Chapter 6
Actus Reus A guilty (prohibited) act. The commission of a prohibited act is one of the two essential elements required for criminal liability, the other element being the intent to commit a crime.
Mens Rea Mental state, or intent. Normally, a wrongful mental state is as necessary as a wrongful act to establish criminal liability. What constitutes such a mental state varies according to the wrongful action. Thus, for murder, the mens rea is the intent to take a life.
Arson The intentional burning of another’s building. Some statutes have expanded this to include any real property regardless of ownership and the destruction of property by other means—for example, by explosion.

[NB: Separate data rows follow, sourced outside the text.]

Computed values

Crystal & Space group & System & Method & Remark & Result & measured \\
\hline
Pb3STe2 & P-3m1 & - & DFT-PBE & - & cell parameter a 4.505 Å; c lattice constant 11.05 Å; density 7.770 g/cm³; avg. NN distance r_NN 3.154 Å; shortest nearest-neighbor distance 3.052 Å & - \\
Zn3MgO4 & No. 8 & gallium dopant on a zinc site (Ga(Zn)) (site 1 of 3), 1-in-12 doping, with -2.4% equibiaxial strain parallel to (11-20) & DFT-PBEsol & - & cell parameter a 5.488 Å; unit cell dimension b 3.355 Å; c lattice constant 10.10 Å; average nearest-neighbor distance at the 4-coordinate dopant site 1.882 Å; change in average atomic volume 0.527 % & - \\
Co2Pd & Immm & - & DFT-PBEsol & - & cell parameter a 2.589 Å; unit cell dimension b 3.494 Å; c lattice constant 7.920 Å; density 10.40 g/cm³; avg. NN distance r_NN 2.486 Å; shortest nearest-neighbor distance 2.454 Å & - \\
TaAgCu2Se4 & No. 111 & molybdenum dopant on a tantalum site (Mo(Ta)), site fraction 1/4 & DFT-PBEsol & - & cell parameter a 5.639 Å; c lattice constant 6.010 Å; average nearest-neighbor distance at the 4-coordinate dopant site 2.423 Å; change in average atomic volume -0.425 % & - \\
In2SeS & - & antimony dopant on a selenium site (Sb(Se)) in a sheet, site fraction 1/9 & DFT-r2SCAN & - & cell parameter a 3.955 Å; thickness t measured between outermost atomic centres 5.751 Å; average nearest-neighbor distance at the 3-coordinate dopant site 2.843 Å; relative change in area per atom -0.223 % & - \\
Ge3Si & No. 1 & arsenic dopant on a germanium site (As(Ge)) (site 1 of 9), site fraction 1/27 & DFT-PBEsol & - & cell parameter a 3.979 Å; unit cell dimension b 7.984 Å; c lattice constant 8.879 Å; average nearest-neighbor distance at the 4-coordinate dopant site 2.487 Å; change in average atomic volume 0.659 % & - \\
Sn4S3Se5 & Cm & Bi substituting for Sn (site 3 of 4), 12.5% Bi & PBE+D3(BJ) & - & cell parameter a 24.54 Å; unit cell dimension b 3.802 Å; c lattice constant 6.581 Å; average nearest-neighbor distance at the 6-coordinate dopant site 2.827 Å; change in average atomic volume 1.002 % & - \\
Sn2TiS6 & No. 12 & aluminum dopant on a tin site (Al(Sn)), site fraction 1/6 & PBE+D3(BJ) & - & cell parameter a 12.80 Å; unit cell dimension b 3.557 Å; c lattice constant 8.235 Å; average nearest-neighbor distance at the 6-coordinate dopant site 2.438 Å; change in average atomic volume -3.701 % & - \\
NbTiCN & No. 156 & - & DFT-PBEsol & - & cell parameter a 2.962 Å; c lattice constant 5.527 Å & - \\
Ga2PAs & No. 6 & - & DFT-r2SCAN & - & cell parameter a 6.810 Å; unit cell dimension b 3.931 Å; c lattice constant 9.617 Å & - \\
trititanium aluminide & No. 194 & - & DFT-PBEsol & - & cell parameter a 5.688 Å; c lattice constant 4.606 Å; density 4.389 g/cm³; avg. NN distance r_NN 2.799 Å; average distance between Al and its 12 nearest neighbours 2.828 Å & a = 5.77, c = 4.62 Å (DO19), density = 4.2 g/cm³ \\
TiHfGe2Si2 & No. 22 & tungsten dopant on a hafnium site (W(Hf)), 16.7% W doping & DFT-PBE & - & cell parameter a 5.028 Å; unit cell dimension b 8.620 Å; c lattice constant 8.829 Å; average nearest-neighbor distance at the 10-coordinate dopant site 2.758 Å; change in average atomic volume -1.602 % & - \\
Sc3Y2N5 & No. 139 & - & DFT-PBEsol & - & cell parameter a 3.294 Å; c lattice constant 23.09 Å; density 5.072 g/cm³; avg. NN distance r_NN 2.238 Å; shortest nearest-neighbor distance 2.179 Å & - \\
Zn2MnMg3O6 & No. 156 & - & DFT-PBEsol & not the ground state & cell parameter a 3.280 Å; c lattice constant 15.53 Å & - \\
In2YAlN4 & Pm & Zn substituting for Y, 1 in 4 & DFT-PBEsol & - & cell parameter a 5.450 Å; unit cell dimension b 3.414 Å; c lattice constant 6.099 Å; average nearest-neighbor distance at the 4-coordinate dopant site 2.087 Å; change in average atomic volume -2.307 % & - \\
GeSi5N8 & No. 166 & gallium dopant on a silicon site (Ga(Si)) (6-fold site), site fraction 1/10 & DFT-PBE & - & cell parameter a 5.591 Å; c lattice constant 13.79 Å; average nearest-neighbor distance at the 6-coordinate dopant site 2.018 Å; change in average atomic volume 2.130 % & - \\
cubic sodium monosulfide & - & - & DFT-PBEsol & - & cell parameter a 6.491 Å; density 1.896 g/cm³; avg. NN distance r_NN 2.811 Å; average distance between S and its 8 nearest neighbours 2.811 Å & a = 6.526 Å (antifluorite), density = 1.856 g/cm³ (293 K) \\
LiBC5 & No. 38 & - & DFT-PBE & - & cell parameter a 3.855 Å; unit cell dimension b 7.639 Å; c lattice constant 4.425 Å; density 1.983 g/cm³; avg. NN distance r_NN 1.587 Å; shortest nearest-neighbor distance 1.442 Å & - \\
LaTaN2O & Fmmm & Se substituting for N (6-fold site), 1 in 12 & DFT-PBEsol & - & cell parameter a 7.881 Å; unit cell dimension b 7.941 Å; c lattice constant 8.616 Å; average nearest-neighbor distance at the 2-coordinate dopant site 2.410 Å; change in average atomic volume 4.319 % & - \\
In4BaSi3 & No. 123 & - & DFT-PBE & - & cell parameter a 4.766 Å; c lattice constant 9.295 Å & - \\
SnCa2Ge2 & No. 127 & antimony dopant on a germanium site (Sb(Ge)), 12.5% Sb doping & DFT-r2SCAN & - & cell parameter a 7.529 Å; c lattice constant 4.457 Å; average distance from the dopant atom to the nearest neighboring atom 2.656 Å; change in average atomic volume 2.962 % & - \\
CuNi & - & slab model of the (100) surface, ~8 Å thick ({111} of the parent cubic lattice) & DFT-PBEsol & - & cell parameter a 2.475 Å; unit cell dimension b 4.308 Å; avg. NN distance r_NN 2.430 Å; thickness t measured between outermost atomic centres 6.151 Å & - \\
elemental lithium & No. 164 & - & DFT-PBEsol & - & cell parameter a 3.069 Å; c lattice constant 4.998 Å & - \\
SnCa2PCl3 & No. 123 & sulfur dopant on a phosphorus site (S(P)), site fraction 1/4 & DFT-PBEsol & - & cell parameter a 5.725 Å; c lattice constant 5.613 Å; average nearest-neighbor distance at the 6-coordinate dopant site 2.907 Å; change in average atomic volume 0.695 % & - \\
Sc3In2N5 & C2/m & C substituting for N (site 1 of 3), 20% C & DFT-PBEsol & - & cell parameter a 10.62 Å; unit cell dimension b 3.219 Å; c lattice constant 7.936 Å; average nearest-neighbor distance at the 6-coordinate dopant site 2.299 Å; change in average atomic volume 2.228 % & - \\
GaAl2B3N3P3 & No. 157 & - & DFT-PBE & - & cell parameter a 5.515 Å; c lattice constant 5.357 Å; density 3.425 g/cm³; avg. NN distance r_NN 1.780 Å; average distance between Al and its 3 nearest neighbours 1.910 Å & - \\
GeSi3 & No. 156 & - & DFT (LDA) & - & cell parameter a 3.843 Å; c lattice constant 6.351 Å; density 3.208 g/cm³; avg. NN distance r_NN 2.354 Å; shortest distance between non-H atoms 2.349 Å & - \\
AuCuSn2 & P312 & Ag substituting for Cu (site 1 of 3), 16.7% Ag & DFT-r2SCAN & - & cell parameter a 7.389 Å; c lattice constant 5.373 Å; average nearest-neighbor distance at the 8-coordinate dopant site 2.861 Å; change in average atomic volume 1.701 % & - \\
ZnSb2O4 & P42/mbc & Al substituting for Zn, 1 in 4 & DFT-PBE & - & cell parameter a 8.469 Å; c lattice constant 6.034 Å; average nearest-neighbor distance at the 6-coordinate dopant site 1.946 Å; change in average atomic volume -5.765 % & - \\
WMoSe4 & P-6m2 & P substituting for Se (next to 3 Mo), under -1.6% of biaxial strain in the (0001) plane, 1 in 16 & PBE+D3(BJ) & - & cell parameter a 3.227 Å; c lattice constant 12.63 Å; average nearest-neighbor distance at the 3-coordinate dopant site 2.395 Å; change in average atomic volume -1.621 % & - \\
Cd2Zn2SeTe3 & Pmm2 & - & DFT-PBE & - & cell parameter a 4.428 Å; unit cell dimension b 8.901 Å; c lattice constant 6.321 Å; density 5.449 g/cm³; avg. NN distance r_NN 2.655 Å; average distance between Cd and its 4 nearest neighbours 2.804 Å & - \\
In2AsP & P3m1 & Fe substituting for In (next to 1 As and 3 P), 1 in 18 & DFT-r2SCAN & - & cell parameter a 4.217 Å; c lattice constant 6.933 Å; average nearest-neighbor distance at the 4-coordinate dopant site 2.411 Å; change in average atomic volume -1.415 % & - \\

Beyond a Reasonable Doubt The standard of proof used in criminal cases. If there is any reasonable doubt that a criminal defendant committed the crime with which she or he has been charged, then the verdict must be “not guilty.”
Botnet A network of computers that have been appropriated without the knowledge of their owners and used to spread harmful programs via the Internet; short for robot network.
Burglary The unlawful entry or breaking into a building with the intent to commit a felony. (Some state statutes expand this to include the intent to commit any crime.)
Computer Crime Any wrongful act that is directed against computers and computer parts or that involves the wrongful use or abuse of computers or software.
Crime A wrong against society set forth in a statute and, if committed, punishable by society through fines and/or imprisonment—and, in some cases, death.
Cyber Crime A crime that occurs online, in the virtual community of the Internet, as opposed to the physical world.
Cyber Fraud Any misrepresentation knowingly made over the Internet with the intention of deceiving another and on which a reasonable person would and does rely to his or her detriment.
Cyberterrorist A person who uses the Internet to attack or sabotage businesses and government agencies with the purpose of disrupting infrastructure systems.
Double Jeopardy A situation occurring when a person is tried twice for the same criminal offense; prohibited by the Fifth Amendment to the U.S. Constitution.
Duress Unlawful pressure brought to bear on a person, causing the person to perform an act that she or he would not otherwise have performed.
Embezzlement The fraudulent appropriation of funds or other property by a person to whom the funds or property has been entrusted.
Entrapment In criminal law, a defense in which the defendant claims that he or she was induced by a public official—usually an undercover agent or police officer—to commit a crime that he or she would not otherwise have committed.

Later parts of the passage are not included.